My big issue with Catholicism was the concept of confession and pardon. It seemed to me that this gave everyone freedom to commit all kinds of “sin” that could so easily be be erased. I’m sure it’s more complicated than that, but I know many of the kids I was at school with regarded it that way.
Consequently, by the time I went to Stella Maris, I had become not an atheist but more of an agnostic. I thought I would have time to explore these things as I went through life. But I was obliged to attend religion classes, taught by, you guessed it, – HER.
When, at age 16, I was to take my GCE exams (now GCSE, I think), I decided that I would rather spend my time studying for exams in subjects that I cared about, and I stayed after class one day to make this announcement to my favourite teacher.
Oh, the lecture she laid on me. “No-one with any intelligence does not believe in God!” she declared, looking down her long nose at me. Whatever else I may have thought about my dad, I didn’t really think he was stupid, but everyone is entitled to their opinion.

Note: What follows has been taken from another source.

["Si", 0.6667, 0.3333, 0.3991], ["Si", 0.8333, 0.6667, 0.3991], ["Si", 0.8333, 0.1667, 0.3991], ["C", 0.1667, 0.6667, 0.3846], ["C", 0.3333, 0.0, 0.3846], ["C", 0.1667, 0.1667, 0.3846], ["C", 0.3333, 0.5, 0.3846], ["C", 0.5, 0.8333, 0.3846], ["C", 0.5, 0.3333, 0.3846], ["C", 0.6667, 0.6667, 0.3846], ["C", 0.8333, 0.0, 0.3846], ["C", 0.6667, 0.1667, 0.3846], ["C", 0.8333, 0.5, 0.3846], ["C", 0.0, 0.8333, 0.3846], ["C", 0.0, 0.3333, 0.3846], ["H", 0.1667, 0.6667, 0.36], ["H", 0.3333, 0.0, 0.36], ["H", 0.1667, 0.1667, 0.36], ["H", 0.3333, 0.5, 0.36], ["H", 0.5, 0.8333, 0.36], ["H", 0.5, 0.3333, 0.36], ["H", 0.6667, 0.6667, 0.36], ["H", 0.8333, 0.0, 0.36], ["H", 0.6667, 0.1667, 0.36], ["H", 0.8333, 0.5, 0.36], ["H", 0.0, 0.8333, 0.36], ["H", 0.0, 0.3333, 0.36], ["Si", 0.9955, 0.4994, 0.0], ["Si", 0.169, 0.8383, 0.9993], ["Si", 0.9982, 0.0068, 0.9991], ["Si", 0.1717, 0.338, 0.9996], ["Si", 0.3321, 0.6679, 0.0013], ["Si", 0.3331, 0.1689, 0.9999], ["Si", 0.5034, 0.5056, 0.9997], ["Si", 0.6666, 0.8362, 1.0], ["Si", 0.5001, 0.0026, 0.9997], ["Si", 0.6648, 0.3349, 0.0019], ["Si", 0.8335, 0.6704, 0.0006], ["Si", 0.8319, 0.1708, 0.9998], ["C", 0.1639, 0.6681, 0.014], ["C", 0.3337, 0.0028, 0.0143], ["C", 0.1668, 0.1693, 0.0141], ["C", 0.3358, 0.5036, 0.0147], ["C", 0.4991, 0.8351, 0.0141], ["C", 0.4984, 0.3363, 0.0143], ["C", 0.6674, 0.6704, 0.0148], ["C", 0.8323, 0.0037, 0.0143], ["C", 0.6659, 0.1683, 0.015], ["C", 0.8329, 0.5023, 0.015], ["C", 0.0022, 0.8395, 0.0131], ["C", 0.0018, 0.336, 0.0135], ["Si", 0.1657, 0.6668, 0.0579], ["Si", 0.3332, 0.0004, 0.0578], ["Si", 0.1665, 0.1668, 0.0577], ["Si", 0.334, 0.5004, 0.058], ["Si", 0.5, 0.8336, 0.0578], ["Si", 0.4993, 0.3338, 0.0579], ["Si", 0.6665, 0.6671, 0.058], ["Si", 0.8332, 0.0006, 0.0578], ["Si", 0.6664, 0.1664, 0.0581], ["Si", 0.8335, 0.5003, 0.0582], ["Si", 0.0008, 0.835, 0.0574], ["Si", 0.0003, 0.3336, 0.0576], ["C", 0.1667, 0.5, 0.0724], ["C", 0.3333, 0.8333, 0.0724], ["C", 0.1667, 1.0, 0.0724], ["C", 0.3333, 0.3333, 0.0724], ["C", 0.5, 0.6667, 0.0724], ["C", 0.5, 0.1667, 0.0724], ["C", 0.6667, 0.5, 0.0724], ["C", 0.8333, 0.8333, 0.0724], ["C", 0.6667, 1.0, 0.0724], ["C", 0.8333, 0.3333, 0.0724], ["C", 0.0, 0.6667, 0.0724], ["C", 0.0, 0.1667, 0.0724], ["Si", 0.1667, 0.5, 0.116], ["Si", 0.3333, 0.8333, 0.116], ["Si", 0.1667, 1.0, 0.116], ["Si", 0.3333, 0.3333, 0.116], ["Si", 0.5, 0.6667, 0.116], ["Si", 0.5, 0.1667, 0.116], ["Si", 0.6667, 0.5, 0.116], ["Si", 0.8333, 0.8333, 0.116], ["Si", 0.6667, 1.0, 0.116], ["Si", 0.8333, 0.3333, 0.116], ["Si", 0.0, 0.6667, 0.116], ["Si", 0.0, 0.1667, 0.116], ["C", 0.1667, 0.6667, 0.1305], ["C", 0.3333, 0.0, 0.1305], ["C", 0.1667, 0.1667, 0.1305], ["C", 0.3333, 0.5, 0.1305], ["C", 0.5, 0.8333, 0.1305], ["C", 0.5, 0.3333, 0.1305], ["C", 0.6667, 0.6667, 0.1305], ["C", 0.8333, 0.0, 0.1305], ["C", 0.6667, 0.1667, 0.1305], ["C", 0.8333, 0.5, 0.1305], ["C", 0.0, 0.8333, 0.1305], ["C", 0.0, 0.3333, 0.1305], ["Si", 0.1667, 0.6667, 0.174], ["Si", 0.3333, 0.0, 0.174], ["Si", 0.1667, 0.1667, 0.174], ["Si", 0.3333, 0.5, 0.174], ["Si", 0.5, 0.8333, 0.174], ["Si", 0.5, 0.3333, 0.174], ["Si", 0.6667, 0.6667, 0.174], ["Si", 0.8333, 0.0, 0.174], ["Si", 0.6667, 0.1667, 0.174], ["Si", 0.8333, 0.5, 0.174], ["Si", 0.0, 0.8333, 0.174], ["Si", 0.0, 0.3333, 0.174], ["C", 1.0, 0.5, 0.1883], ["C", 0.1667, 0.8333, 0.1883], ["C", 0.0, 0.0, 0.1883], ["C", 0.1667, 0.3333, 0.1883], ["C", 0.3333, 0.6667, 0.1883], ["C", 0.3333, 0.1667, 0.1883], ["C", 0.5, 0.5, 0.1883], ["C", 0.6667, 0.8333, 0.1883], ["C", 0.5, 1.0, 0.1883], ["C", 0.6667, 0.3333, 0.1883], ["C", 0.8333, 0.6667, 0.1883], ["C", 0.8333, 0.1667, 0.1883], ["Si", 1.0, 0.5, 0.2319], ["Si", 0.1667, 0.8333, 0.2319], ["Si", 0.0, 0.0, 0.2319], ["Si", 0.1667, 0.3333, 0.2319], ["Si", 0.3333, 0.6667, 0.2319], ["Si", 0.3333, 0.1667, 0.2319], ["Si", 0.5, 0.5, 0.2319], ["Si", 0.6667, 0.8333, 0.2319], ["Si", 0.5, 1.0, 0.2319], ["Si", 0.6667, 0.3333, 0.2319], ["Si", 0.8333, 0.6667, 0.2319], ["Si", 0.8333, 0.1667, 0.2319], ["C", 0.1667, 0.6667, 0.2465], ["C", 0.3333, 0.0, 0.2465], ["C", 0.1667, 0.1667, 0.2465], ["C", 0.3333, 0.5, 0.2465], ["C", 0.5, 0.8333,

She was obviously annoyed that I had beaten her to the punch, so to speak, and retorted “what makes you think I was going to allow you to sit the exam?” and then she carried on railing at me “I see you every day, sitting there in my class with that look of disbelief on your face!” I wasn’t consciously thinking one way or the other, actually. I was just bored.
I wanted to be free to decide for myself what I believed in without having it drilled into me. I certainly wasn’t going to say I believed in Christ to please some bitchy nun who disapproved of my upbringing. When the time came for me to leave Stella Maris, this woman looked at me with disdain as if I was the worst kind of sinner and she said “YOU won’t be sorry to leave!” Not, “good luck” or “we’ve had our differences, but I wish you the best”, which surely would have been the Christian thing to say to a child starting out in life. She was a rotten cow to the end. It wasn’t that I cared what she thought. It was that I really didn’t deserve such a bad opinion. The head mistress, also a nun, had described me, in a letter to a future head master, as “mature beyond her years”.
I needed to be.
On Sunday afternoons, unless it was tanking with rain, we were taken on a route-march. Sometimes along the cliffs and often to the Burrows. Sometimes we had a “picnic” on the pebbles at Westward Ho. I can remember my friends Mary and Eleanora sitting among the stones, bundled up in scarves and coats, trying so hard to have a good time! The weather never seemed too nice in those days! That beach would be a great place to run with a dog. I would have loved it all at a different time.
Prayer of St Francis
Lord make me an instrument of your peace
Where there is hatred let me sow love
Where there is injury, pardon
Where there is doubt, faith
Where there is despair, hope
Where there is darkness, light
And where there is sadness, joy
O divine master grant that I may
not so much seek to be consoled as to console
to be understood as to understand
To be loved as to love
For it is in giving that we receive
it is in pardoning that we are pardoned
And it's in dying that we are born to eternal life
2 thoughts on “Free-thinkers not welcome”
Thank you so much for this post! I so needed to read the St Francis prayer, one I had totally forgotten. My son’s partner, who is pregnant with my grandson, has recently spewed vitriol at me like a viper. This prayer is just what I needed.
I am wondering if the vicious nun was French. David Sedaris had a French teacher when he lived in Paris who told him, “Teaching you is like having a Cesarean section every day of the week.” My core yoga instructor, from Northern France, said in front of a class of yoga teachers, my peers, “Headstand resolves itself for everyone, even Janet.”
I have heard of, but not read, the prayer of St. Francis until now and I love it. The world would be so much more pleasant to live in if we all prayed this prayer (and lived it) every day.